LAFAYETTE, CA – JANUARY 6: President Trump supporters stand on an overpass as Highway 24 traffic passes underneath in Lafayette, Calif., on Wednesday, Jan. 6, 2020. (Doug Duran/Bay Area News Group)
LAFAYETTE — City and state officials are working together to see what can be done to address complaints that frequent demonstrations by supporters of former President Trump on a Highway 24 overpass are noisy, intimidating to residents and dangerously distract motorists driving underneath.
Some residents say they are especially concerned now about the goings-on at the El Curtola bridge after a mob stormed the U.S. Capitol last month, leaving five people dead.
A person apparently not associated with the protest group grabbed a flagpole on Feb. 1 and threw it over the fencing and onto the highway, and recently there was a minor collision that may have been the result of the distraction of the political signs on the overpass, according to city officials.
“Are we going to wait for something bad to happen in our local community before the city ofLafayette actually does something?” resident Noopur Batsha Liffick wrote in a Jan. 27 email to the city. “Why can’t we simply stop allowing any protesters from protesting on that bridge? If they protested in front of your home, would you simply pass it off as free speech and go about your day? It’s been well over five months, and I’m tired and more importantly, scared of what’s to come.”
On Monday, Lafayette City Manager Niroop Srivatsa will brief the mayor and City Council about the protests and what can be done to address residents’ worries.

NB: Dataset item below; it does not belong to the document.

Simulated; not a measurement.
{"formula": "WSe2", "space_group": "P6_3mc", "property": "infrared spectrum", "method": {"name": "r²SCAN+rVV10, from the harmonic vibrations at Γ and the Born charges, with the response to a field in r²SCAN", "program": "dft", "known_error": "In our tests of r²SCAN on 200 measured infrared and Raman lines of 41 crystals, half of the frequencies were within 1.6% and nine in ten within 7%, soft ones worst, but no intensity was compared with a measurement."}, "notes": ["By symmetry, the optical modes are 6E2, seen in Raman spectra alone; 5A1 + 5E1, seen in both Raman and infrared spectra; and 6B1, seen in neither.", "Only a few kinds of bond are examined in naming a mode's motion, so it may also stretch others.", "The lines are at their harmonic, transverse frequencies. Stability away from Γ wasn't calculated. Intensities are areas, averaged over directions and for a mole of the formula as it's written. A relative one has the largest as 100, and is null where symmetry forbids the line. Brackets give the direction of the field that is absorbed. Only the main shares of the kinetic energy are given.", "The values leave out spin–orbit coupling.", "The remaining notes are on the crystal's structure and ground state.", "The gap in r²SCAN+rVV10 is typically 20 to 30% too narrow, by our tests."], "caution": "Some of these results are doubtful; see the notes after them.", "values": {"infrared_active_lines": 10, "strongest_line_cm-1": 248, "its_intensity_km_per_mol": 25.4, "total_intensity_km_per_mol": 28.7, "highest_polar_longitudinal_frequency_cm-1": 311, "lines": [{"frequency_cm-1": 10, "symmetry": "E2", "relative_intensity": null, "raman_active": true, "kinetic_energy": "W 54%, Se 46%"}, {"frequency_cm-1": 14, "symmetry": "E2", "relative_intensity": null, "raman_active": true, "kinetic_energy": "W 54%, Se 46%"}, {"frequency_cm-1": 18, "symmetry": "E1 (⊥ c)", "relative_intensity": 0, "raman_active": true, "kinetic_energy": "W 54%, Se 46%"}, {"frequency_cm-1": 23, "symmetry": "B1", "relative_intensity": null, "raman_active": false, "kinetic_energy": "W 54%, Se 46%"}, {"frequency_cm-1": 25, "symmetry": "B1", "relative_intensity": null, "raman_active": false, "kinetic_energy": "W 54%, Se 46%"}, {"frequency_cm-1": 34, "symmetry": "A1 (∥ c)", "relative_intensity": 0, "raman_active": true, "kinetic_energy": "W 55%, Se 45%"}, {"frequency_cm-1": 174, "symmetry": "E1 (⊥ c)", "relative_intensity": 0, "raman_active": true, "kinetic_energy": "Se 100%"}, {"frequency_cm-1": 175, "symmetry": "E2", "relative_intensity": null, "raman_active": true, "kinetic_energy": "Se 100%"}, {"frequency_cm-1": 175, "symmetry": "E2", "relative_intensity": null, "raman_active": true, "kinetic_energy": "Se 100%"}, {"frequency_cm-1": 176, "symmetry": "E1 (⊥ c)", "relative_intensity": 0, "raman_active": true, "kinetic_energy": "Se 100%"}, {"frequency_cm-1": 248, "symmetry": "E1 (⊥ c)", "relative_intensity": 100, "raman_active": true, "kinetic_energy": "Se 54%, W 46%", "motion": "stretches W–Se"}, {"frequency_cm-1": 248, "symmetry": "E2", "relative_intensity": null, "raman_active": true, "kinetic_energy": "Se 54%, W 46%", "motion": "stretches W–Se"}, {"frequency_cm-1": 248, "symmetry": "E2", "relative_intensity": null, "raman_active": true, "kinetic_energy": "Se 54%, W 46%", "motion": "stretches W–Se"}, {"frequency_cm-1": 248, "symmetry": "E1 (⊥ c)", "relative_intensity": 0, "raman_active": true, "kinetic_energy": "Se 54%, W 46%", "motion": "stretches W–Se"}, {"frequency_cm-1": 251, "symmetry": "A1 (∥ c)", "relative_intensity": 0, "raman_active": true, "kinetic_energy": "Se 100%", "motion": "stretches W–Se"}, {"frequency_cm-1": 253, "symmetry": "B1", "relative_intensity": null, "raman_active": false, "kinetic_energy": "Se 100%", "motion": "stretches W–Se"}, {"frequency_cm-1": 253, "symmetry": "B1", "relative_intensity": null, "raman_active": false, "kinetic_energy": "Se 100%", "motion": "stretches W–Se"}, {"frequency_cm-1": 255, "symmetry": "A1 (∥ c)", "relative_intensity": 0, "raman_active": true, "kinetic_energy": "Se 100%", "motion": "stretches W–Se"}, {"frequency_cm-1": 308, "symmetry": "A1 (∥ c)", "relative_intensity": 13, "raman_active": true, "kinetic_energy": "Se 54%, W 46%", "motion": "stretches W–Se"}, {"frequency_cm-1": 310, "symmetry": "B1", "relative_intensity": null, "raman_active": false, "kinetic_energy": "Se 54%, W 46%", "motion": "stretches W–Se"}, {"frequency_cm-1": 310, "symmetry": "B1", "relative_intensity": null, "raman_active": false, "kinetic_energy": "Se 54%, W 46%", "motion": "stretches W–Se"}, {"frequency_cm-1": 311, "symmetry": "A1 (∥ c)", "relative_intensity": 0, "raman_active": true, "kinetic_energy": "Se 55%, W 45%", "motion": "stretches W–Se"}]}, "structure": {"cell": {"a": 3.303, "c": 26.5}, "sites": [["W", "2b", "1/3", "2/3", 0], ["W", "2b", "1/3", "2/3", 0.2517], ["Se", "2a", 0, 0, 0.0628], ["Se", "2a", 0, 0, 0.4372], ["Se", "2b", "1/3", "2/3", 0.6889], ["Se", "2b", "1/3", "2/3", 0.8145]], "relaxed_in": "r²SCAN+rVV10", "starting_structure": "a calculated one from the Open Quantum Materials Database"}, "ground_state": {"method": "r²SCAN+rVV10", "program": "dft", "energy_above_hull_meV_per_atom": 5, "magnetic_order": "none"}, "notes_on_the_results": {"notes": ["The Born charges, as means over directions and each element's atoms, are −0.88 for W and 0.44 for Se. A line's dipole needn't follow from the mean Born charges, since their principal values run from −1.07 to −0.50 for W.", "The lowest vibration at Γ, at 10 cm⁻¹, is too near zero to tell whether the crystal would distort.", "The remaining notes are on the crystal's structure and ground state.", "The crystal lies 5 meV per atom above another structure of this formula, a measured one (COD 9012193) in space group P6_3/mmc."]}, "run_times": {"this_property": ["r²SCAN+rVV10 finite-difference Γ-point phonons with their ground state (12 atoms, 64 k-points): 25 s on 16 vCPUs (AMD EPYC).", "r²SCAN DFPT permittivity and Born charges with their ground state (12 atoms, 64 k-points, 242-point k-mesh for the density and further k-points of its own for the field's response): 61 s on 16 vCPUs (AMD EPYC).", "Together these used 23 vCPU-minutes."]}}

Because the bridge is owned by the state, Mayor Susan Candell also was scheduled to meet with Sen. Steve Glazer and Assemblywoman Rebecca Bauer-Kahan on Friday to understand the state’s responsibilities and enforcement procedures on its property.
The mayor noted in a statement last month, however, that people have a right to demonstrate.

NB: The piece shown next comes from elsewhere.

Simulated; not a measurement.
{"formula": "C18H14Cl2N2Zn", "space_group": "P-1", "property": "relaxed structure and formation energy", "method": {"name": "r²SCAN+rVV10", "program": "dft", "known_error": "On molecular and organic crystals with hydrogen in our tests, none with a Hubbard U, it put 14 formation energies 0.1 eV per atom below their measured enthalpies, and made volumes 5% too small, on average. Its competing phases and elements may have used any of our builds. Put on one zero, their energies agreed within 0.13 meV per atom in nine of ten, but about one magnetic run in fifty ended in another state."}, "notes": ["The hull is built from a list of measured and predicted phases of these elements, in the same method. Most of those were relaxed by a learned potential and then loosely by DFT, which in a few left the potential's cell as it was.", "The formation energy leaves out zero-point energy, which matters with so much hydrogen.", "The cohesive energy is relative to free atoms, and not to free molecules.", "An organic compound can lie far above the hull and still keep, since its bonds change only over high barriers.", "The groups are judged by their atoms' distances, and leave out bonds to metals.", "A label such as N1 counts that element's sites, in the structure's order.", "The formation energy is relative to N₂ molecules, H₂ molecules, hcp Zn, graphite and Cl₂ molecules.", "Our list of phases has no other structure of this formula, so none was compared.", "In a crystal of molecules, the gap in r²SCAN+rVV10 was typically 35 to 45% narrower than by G₀W₀ in our tests."], "values": {"formation_energy_eV_per_atom": -0.124, "energy_above_hull_meV_per_atom": 175, "cohesive_energy_eV_per_atom": 5.13, "band_gap_eV": 2.99, "gap_is_direct": false, "least_direct_gap_eV": 3.04, "density_g_per_cm3": 1.68, "volume_Å3_per_atom": 10.55, "magnetic_order": "none", "covalent_groups_of_non_metals_per_formula_unit": {"C9H7N": 2}, "dimensions_of_bonding": 0, "is_polar": false, "nearest_neighbours_Å": {"H–C": 1.08, "N–C": 1.32, "C–C": 1.37, "N–Zn": 2.03, "Zn–Cl": 2.24}, "neighbours": {"N1 and N2": "2 C at 1.32 to 1.37 Å (119° apart) and 1 Zn at 2.03 to 2.04 Å", "H1, H2, H3, H4, H5, H6, H7, H8, H9, H10, H11, H12, H13 and H14": "1 C at 1.08 to 1.09 Å", "Zn": "2 N at 2.03 and 2.04 Å and 2 Cl at 2.24 and 2.25 Å [ZnN₂Cl₂ tetrahedron, angles 106 to 115°]", "C1 and C14": "3 C at 1.41 to 1.43 Å", "C2 and C6": "1 H at 1.08 to 1.09 Å, 1 N at 1.32 to 1.33 Å and 1 C at 1.40 Å (N–C–C 123 to 124°)", "C3 and C8": "1 N at 1.37 Å and 2 C at 1.41 to 1.43 Å", "C4, C5, C7, C9, C10, C11, C12, C13, C15, C16, C17 and C18": "1 H at 1.08 to 1.09 Å and 2 C at 1.37 to 1.41 Å (C–C–C 119 to 121°)", "Cl1 and Cl2": "1 Zn at 2.24 to 2.25 Å"}, "lowest_mixture_of_other_formulas": [{"formula": "C", "share_of_atoms": 0.432}, {"formula": "Zn(NH3)2Cl2", "space_group": "Ima2", "share_of_atoms": 0.297, "formation_energy_eV_per_atom": -0.771, "structure_is_by_analogy": true}, {"formula": "CH4", "space_group": "I-43m", "share_of_atoms": 0.27, "formation_energy_eV_per_atom": -0.258, "structure_is_from": "the Materials Project"}], "energy_above_that_mixture_meV_per_atom": 175}, "structure": {"cell": {"a": 8.508, "b": 9.359, "c": 10.799, "alpha": 79.79, "beta": 72.51, "gamma": 73.14}, "sites": [["N", "2i", 0.0002, 0.0502, 0.2405], ["N", "2i", 0.094, 0.6723, 0.5684], ["H", "2i", 0.0302, 0.2211, 0.5709], ["H", "2i", 0.0966, 0.6647, 0.9979], ["H", "2i", 0.1307, 0.5907, 0.2682], ["H", "2i", 0.1776, 0.6281, 0.7905], ["H", "2i", 0.1901, 0.2134, 0.8784], ["H", "2i", 0.2417, 0.8614, 0.6515], ["H", "2i", 0.3324, 0.0114, 0.1474], ["H", "2i", 0.3758, 1.0231, 0.7218], ["H", "2i", 0.3442, 0.3671, 0.3308], ["H", "2i", 0.409, 0.6491, 0.9247], ["H", "2i", 0.3989, 0.4164, 0.8541], ["H", "2i", 0.4396, 0.7836, 0.2936], ["H", "2i", 0.5227, 0.8218, -0.001], ["H", "2i", 0.4986, 0.2281, 0.4958], ["Zn", "2i", 0.0917, 0.1967, 0.2994], ["C", "2i", 0.0385, 0.8484, 0.1121], ["C", "2i", 0.0691, 0.6832, 0.4511], ["C", "2i", 0.1054, 0.9468, 0.1565], ["C", "2i", 0.1503, 0.7409, 0.0277], ["C", "2i", 0.1382, 0.1397, 0.8438], ["C", "2i", 0.1646, 0.9434, 0.7193], ["C", "2i", 0.1583, 0.577, 0.3617], ["C", "2i", 0.216, 0.5531, 0.6037], ["C", "2i", 0.2397, 0.0361, 0.759], ["C", "2i", 0.2504, 0.5425, 0.7251], ["C", "2i", 0.2814, 0.9366, 0.1136], ["C", "2i", 0.2764, 0.4537, 0.3962], ["C", "2i", 0.3218, 0.732, 0.9886], ["C", "2i", 0.3094, 0.4391, 0.5186], ["C", "2i", 0.3736, 0.4239, 0.7602], ["C", "2i", 0.3869, 0.8311, 0.0313], ["C", "2i", 0.4323, 0.3169, 0.5591], ["C", "2i", 0.4647, 0.31, 0.6772], ["Cl", "2i", 0.1836, 0.3461, 0.1214], ["Cl", "2i", 0.2898, 0.0657, 0.4026]], "relaxed_in": "r²SCAN+rVV10", "before_relaxation": {"source": "a measured one from the Crystallography Open Database", "space_group": "P-1", "cell": {"a": 8.769, "b": 9.58, "c": 11.075, "alpha": 80.51, "beta": 72.55, "gamma": 71.89}, "sites": [["N", "2i", 0.0031, 0.0555, 0.2414], ["N", "2i", 0.0873, 0.6677, 0.5748], ["H", "2i", 0.0353, 0.2501, 0.5565], ["H", "2i", 0.0838, 0.6835, 0.997], ["H", "2i", 0.1349, 0.5882, 0.2772], ["H", "2i", 0.1633, 0.6243, 0.7968], ["H", "2i", 0.1875, 0.1993, 0.8574], ["H", "2i", 0.2271, 0.8545, 0.6585], ["H", "2i", 0.3207, 0.0143, 0.1383], ["H", "2i", 0.342, 0.9942, 0.699], ["H", "2i", 0.3432, 0.3727, 0.3388], ["H", "2i", 0.3553, 0.6599, 0.9186], ["H", "2i", 0.3677, 0.4284, 0.8586], ["H", "2i", 0.4602, 0.7628, 0.3], ["H", "2i", 0.4898, 0.8392, 0.02], ["H", "2i", 0.4949, 0.2397, 0.5], ["Zn", "2i", 0.0988, 0.1986, 0.2942], ["C", "2i", 0.0318, 0.8544, 0.1206], ["C", "2i", 0.0682, 0.6807, 0.4596], ["C", "2i", 0.1012, 0.951, 0.1579], ["C", "2i", 0.1365, 0.747, 0.0362], ["C", "2i", 0.1404, 0.1286, 0.8283], ["C", "2i", 0.1567, 0.9374, 0.7127], ["C", "2i", 0.16, 0.5787, 0.3693], ["C", "2i", 0.2103, 0.5499, 0.6066], ["C", "2i", 0.2317, 0.0271, 0.7467], ["C", "2i", 0.2394, 0.5366, 0.728], ["C", "2i", 0.2727, 0.9377, 0.1094], ["C", "2i", 0.2777, 0.4583, 0.401], ["C", "2i", 0.303, 0.7353, 0.9925], ["C", "2i", 0.3066, 0.4421, 0.5212], ["C", "2i", 0.3607, 0.4203, 0.7602], ["C", "2i", 0.3705, 0.8311, 0.0268], ["C", "2i", 0.4295, 0.322, 0.5586], ["C", "2i", 0.4562, 0.3122, 0.675], ["Cl", "2i", 0.1892, 0.3409, 0.1218], ["Cl", "2i", 0.2909, 0.0673, 0.3953]]}}, "measured": ["Measured at an unlisted temperature: a = 8.769 Å, b = 9.580 Å, c = 11.075 Å, α = 80.51°, β = 72.55° and γ = 71.89° (Acta Crystallographica C, 1998; COD 2007786). The relaxed volume is 7.1% smaller. In the measured cell, the relaxed fractional coordinates put every atom but H within 0.21 Å of its measured place, and every H within 0.59 Å. A measured place of H is often rough, above all where it was found with X-rays, which hardly see H and put it too near the atom that it is bonded to."], "notes_on_the_results": {"notes": ["DFT reaches this structure both by itself and after a learned potential has taken the relaxation's first steps. No distortion of lower symmetry was looked for, except any that an order of spins or orbitals brings, so the crystal may be unstable against one.", "Its volume ends 7% smaller than in the measured structure from which it began. The calculation leaves out thermal and zero-point expansion.", "The strongest bonds, judged by their lengths, form separate ZnC₁₈N₂H₁₄Cl₂ groups, and the shortest contact between those is H–H at 2.20 Å. Between atoms other than H it is C–Cl at 3.36 Å.", "No moments survive from a start with parallel spins.", "The band gap is indirect, from the zone-boundary point k = (0, 0, 0.5) to the zone-boundary point k = (0.5, 0, 0). The least direct gap lies at the zone-boundary point k = (0, 0.5, 0). Here k is in the reciprocal axes of the conventional cell."]}, "run_times": {"relaxation_and_ground_state": ["The learned potential PET-MAD, first guess at the structure, which DFT may not use (74 atoms): 63 s on 4 vCPUs (AMD EPYC).", "r²SCAN+rVV10 single point, 2 runs (74 atoms, 12 k-points, spin-polarised): 14 to 16 s each on 16 vCPUs.", "r²SCAN+rVV10 relaxation, 4 runs (74 atoms): from 9 s (18 k-points, 2 steps) to 58 s (12 k-points, 12 steps) on 16 vCPUs, summing to 2.1 min.", "r²SCAN+rVV10 single point with band energies, 3 runs (74 atoms, 18 k-points): from 9 s (bands at 15 k-points) to 47 s (bands at 68 k-points) on 16 vCPUs, summing to 88 s.", "Together these used 70 vCPU-minutes."]}}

While the state owns the bridge, the city has an agreement to maintain the surfacing, which includes sidewalks.
Starting in November, because of the increased calls for service, Lafayette police regularly began posting one to two officers in the area of the overpass during the protests, which sometimes have attracted counter-protesters.
The largest counter-protest was Oct. 9, during which access to the El Curtola bridge was blocked for more than two hours.
During the demonstrations, people wave flags, sometimes chant slogans through bullhorns and attach signs to the bridge’s chain-link fence.
Resident Morgan Buchanan welcomed the bridge as a place to protest in an email Tuesday to the city.
“We want to thank you for allowing us a venue to promote our efforts to raise an awareness in the general public that our way of life as stated in our Declaration of Independence and U.S. Constitution is under attack by the radical left,” Buchanan wrote.